How to cluster a very large dataset in R

Question

I have a very large dataset consisting of 70K numeric values representing various distances ranging from 0-50. I want to cluster these numbers; however, when I try this approach, I get a 70K * 70K distance matrix representing the distance between every 2 numbers in the dataset, which won't fit in memory.

So, Is there any way to solve such problem!
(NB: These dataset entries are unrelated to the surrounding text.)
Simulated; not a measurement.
{"formula": "C12H8Eu2N4O14", "space_group": "C2/c", "property": "band gap", "method": {"name": "HSE06, without phonons or spin–orbit coupling", "program": "dft", "known_error": "We have no test on trivalent europium, whose empty 4f level may set the gap, and in our tests on three chalcogenides of divalent europium, whose gaps start from 4f levels, HSE06 was 1 to 1.5 eV narrower than the measured gap."}, "notes": ["The least direct gap is taken within one spin.", "HSE06 with spin–orbit coupling isn't set up here for magnets.", "Spin–orbit coupling, which is left out, splits a partly filled f shell, and may change this gap markedly.", "Coordinates of k are in the reciprocal axes of the conventional cell.", "The remaining notes are on the crystal's structure and ground state.", "r²SCAN puts Eu's filled 4f levels too high, which narrows the gap of a compound of divalent Eu or closes it, and its volume can be 5% too small. It also binds trivalent Eu too weakly, by about 0.6 eV for each Eu atom beyond its usual error, in our test against measurement.", "r²SCAN+rVV10 can choose the wrong magnetic order, or give one to a crystal that really has none."], "caution": "The crystal's structure or ground state is in some doubt; see the notes after the results.", "values": {"band_gap_eV": 2.61, "gap_type": "indirect, but nearly direct", "valence_top_at": "zone-boundary point k = (1, 0, 0)", "conduction_bottom_at": "zone-boundary point k = (0.5, 0.5, 0)", "least_direct_gap_eV": 2.63, "least_direct_gap_at": "zone-boundary point k = (1, 0, 0)", "band_gap_with_spin_orbit_eV": null}, "structure": {"cell": {"a": 21.088, "b": 6.735, "c": 12.999, "beta": 104.47}, "sites": [["Eu", "8f", 0.1491, 0.0638, 0.1198], ["C", "8f", 0.0037, 0.0675, 0.9536], ["C", "8f", 0.0877, 0.4691, 0.2602], ["C", "8f", 0.1302, 0.3886, 0.4273], ["C", "8f", 0.1372, 0.2336, 0.3608], ["C", "8f", 0.1546, 0.4273, 0.5424], ["C", "8f", 0.171, 0.0409, 0.3815], ["O", "8f", 0.0465, 0.101, 0.6187], ["O", "8f", 0.0604, 0.1327, 0.9599], ["O", "8f", 0.1581, 0.3943, 0.0708], ["O", "8f", 0.1711, 0.2845, 0.6063], ["O", "8f", 0.1751, 0.0554, 0.7993], ["O", "8f", 0.1942, 0.0219, 0.9736], ["O", "8f", 0.2366, 0.3972, 0.8092], ["N", "8f", 0.0985, 0.4653, 0.8607], ["N", "8f", 0.1107, 0.2869, 0.2571], ["H", "8f", 0.0643, 0.4403, 0.6929], ["H", "8f", 0.0849, 0.3305, 0.8859], ["H", "8f", 0.2181, 0.3978, 0.7322], ["H", "8f", 0.2167, 0.2753, 0.8292]], "relaxed_in": "r²SCAN+rVV10", "starting_structure": "a measured one from the Crystallography Open Database"}, "ground_state": {"method": "r²SCAN+rVV10", "program": "dft", "energy_above_hull_meV_per_atom": 109, "band_gap_eV": 0.5, "magnetic_order": "ferromagnetic", "kind_of_order_is_decided_in_this_method": false}, "notes_on_the_results": {"notes": ["Both edges belong to the majority spin.", "The remaining notes are on the crystal's structure and ground state.", "Its Eu has a moment of about 6 μB, which marks it as trivalent, or nearly so. The real trivalent ion has no moment in its ground state, since its orbital moment, which is left out here, cancels its spin. r²SCAN+rVV10 also puts its one empty majority-spin 4f level at or just above the Fermi level, which closes any real gap or makes it far too narrow.", "The magnetic order is undecided, since the lowest states are too close to rank with confidence."]}, "run_times": {"this_property": ["HSE06 single point with band energies (80 atoms, 9 k-points, bands at 5 k-points, spin-polarised): 67 s on 32 vCPUs (AMD EPYC)."]}}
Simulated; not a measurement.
{"formula": "LaInSn2", "space_group": "P4/mmm", "property": "optical response and colour of a metal", "method": {"name": "r²SCAN", "program": "dft", "known_error": "In our tests on 21 metals, its reflectance near 633 nm missed the measured one by 4 percentage points in the median, but by 19 to 28 in copper, TiN and AuAl₂, and in an earlier test by 38 in VN."}, "notes": ["The spectrum is that of independent particles, without local fields or spin–orbit coupling. The free electrons' damping isn't calculated, but taken as 0.1 eV. The transitions between bands are smeared by 0.1 eV, and their lifetimes, which would smooth peaks and dips, are left out.", "A reflectance is a flat surface's at normal incidence, and the colour is that of its mirror reflection in daylight. They and ε are means over polarisations. The film is free-standing and has that mean ε, and the sunlight is AM1.5G. The sphere is far smaller than the wavelength, and a value for a range is a mean over photon energy.", "r²SCAN misplaces the f levels of La, so the transitions from or to them are unreliable.", "The lowest plasmon is taken as the first energy at which ε₁ rises through zero with an ε₂ under 2, or under 5 if that zero is sharp. The strongest peak of energy loss can lie far higher. Over 8 eV ε₁ often grazes zero, so the plasmon can be many eV wide, and another zero could have counted. Its energy hasn't been tested against measurement."], "values": {"unscreened_plasma_energy_of_free_electrons_eV": 6.16, "least_unscreened_plasma_energy_over_polarisations_eV": 5.86, "polarisation_of_plasmon_and_onset": "none, as they are those of the mean ε", "lowest_plasmon_eV": 12.96, "interband_onset_eV": null, "reflectance_percent": {"450 nm": 64, "550 nm": 68, "633 nm": 72, "650 nm": 74}, "permittivity_at_633_nm": {"ε1": -15, "ε2": 17}, "interband_ε2": {"0.5 eV": 97, "0.75 eV": 77, "1 eV": 49, "1.25 eV": 38, "1.5 eV": 30, "2 eV": 16, "3 eV": 12, "5 eV": 6.9}, "plasmonic_quality_−ε1/ε2_at_633_nm": 0.9, "colour_CIELAB": {"L*": 86, "a*": 1, "b*": 3, "C*": 4}, "sunlight_absorbed_by_an_opaque_piece_percent": 26, "daylight_through_a_10_nm_film_percent": 23, "width_of_hyperbolic_range_eV": 0.0, "absorption_of_a_small_sphere_in_water_um2_per_um3": {"400 to 700 nm": 15, "700 to 1350 nm": 2.7}, "mean_interband_ε2_from_800_to_2500_nm": 56}, "structure": {"cell": {"a": 4.807, "c": 4.751}, "sites": [["La", "1a", 0, 0, 0], ["In", "1c", 0.5, 0.5, 0], ["Sn", "2e", 0, 0.5, 0.5]], "relaxed_in": "r²SCAN", "starting_structure": "a calculated one from the Open Quantum Materials Database"}, "ground_state": {"method": "r²SCAN", "program": "dft", "energy_above_hull_meV_per_atom": 0, "magnetic_order": "none"}, "notes_on_the_results": {"notes": ["The free electrons' plasma energy is 6.16 eV (6.3 across c and 5.9 along c). With the transitions between bands, the lowest plasmon lies at 12.96 eV, where the mean ε₁ rises through zero and ε₂, with the free electrons' part, is 0.24.", "The mean ε₂ of the transitions between bands is already over 1 at 0.3 eV, the lowest energy that is looked at, so no onset is given. A clear window, in which it stays under 1 just above the plasmon, is looked for only where the plasmon lies under 5 eV.", "At 633 nm, depending on the polarisation, it reflects 73% across c and 70% along c, a contrast of 3 points.", "The absorption of a small sphere of it in water has no strong, clear peak between 0.5 and 5 eV, but rises to 78 μm² per μm³ by 5 eV. The sphere's plasmon needs ε₁ near −3.5 and a small ε₂."]}, "run_times": {"this_property": ["r²SCAN single point with independent-particle optics (4 atoms, 588 k-points, 43 empty bands, k·p interpolation between the k-points): 7.5 min on 4 vCPUs (AMD EPYC)."]}}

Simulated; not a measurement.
{"formula": "Ti5TaCo6", "space_group": "Immm", "property": "Bader charges", "method": {"name": "r²SCAN, with Bader's analysis of the density", "program": "our DFT code", "known_error": "In our tests on over 100 crystals, our DFT code's and VASP's mean charges of an element differed by 0.01 e in the median, and by about 0.3 e at most, in perchlorates, where our DFT code's match a calculation with all the electrons."}, "notes": ["Sites are numbered by element in the order of the structure's list, and are given only where an element's atoms differ by 0.05 e or more.", "A Bader charge is not an oxidation state: in a salt it's usually smaller, and in an alloy it also counts how the atoms share the space.", "Our own script averages the atoms' charges, and gives any maximum of the density on a bond between two like atoms of a non-metal or metalloid to those atoms.", "Electrons between the atoms, as in an electride, count as an atom's unless the density has a maximum there.", "The values leave out spin–orbit coupling.", "The remaining notes are on the crystal's structure and ground state.", "r²SCAN puts the magnetic metals Cr, Fe and Co too low in energy beside many of their compounds, so one that has been made can seem unstable, most of all where that element is among its competing phases.", "r²SCAN can give a metal moments that are too large, or that the real one lacks, and can choose the wrong order."], "structure": {"cell": {"a": 4.244, "b": 6.01, "c": 12.728}, "sites": [["Ti", "2a", 0, 0, 0], ["Ti", "4i", 0, 0, 0.3326], ["Ti", "4j", 0.5, 0, 0.1671], ["Ta", "2d", 0.5, 0, 0.5], ["Co", "4h", 0, 0.2538, 0.5], ["Co", "8l", 0, 0.2483, 0.1674]], "relaxed_in": "r²SCAN", "starting_structure": "a guess, made by putting other elements into a known structure and scaling its cell"}, "values": {"mean_charges_e": {"Ti": 1.33, "Ta": 0.77, "Co": -1.24}, "charges_of_unlike_sites_e": {"Co1": -1.19, "Co2": -1.26}, "mean_basin_volumes_Å3": {"Ti": 9.9, "Ta": 15.1, "Co": 16.3}}, "ground_state": {"method": "r²SCAN", "program": "our DFT code", "energy_above_hull_meV_per_atom": 9, "magnetic_order": "ferromagnetic"}, "run_times": {"this_property": ["Our DFT code, r²SCAN single point with Bader charges (12 atoms, 540 k-points, spin-polarised): 30 s on 16 vCPUs (AMD EPYC)."]}}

Sahiti · Answer 1 · Jun 19, 2018

You can initially use kmeans, to calculate the important number of centers and then perform hierarchical clustering approach on the coordinates of the centers.

So, in this, way distance matrix would be small in size.

You can try out the code below:


# Data
x <- rbind(matrix(rnorm(70000, sd = 0.3), ncol = 2),
           matrix(rnorm(70000, mean = 1, sd = 0.3), ncol = 2))
colnames(x) <- c("x", "y")

# CAH without kmeans : doesn't work necessarily
library(FactoMineR)
cah.test <- HCPC(x, graph=FALSE, nb.clust=-1)

# CAH with kmeans : works more quickly
cl <- kmeans(x, 1000, iter.max=20)
cah <- HCPC(cl$centers, graph=FALSE, nb.clust=-1)
plot.HCPC(cah, choice="tree")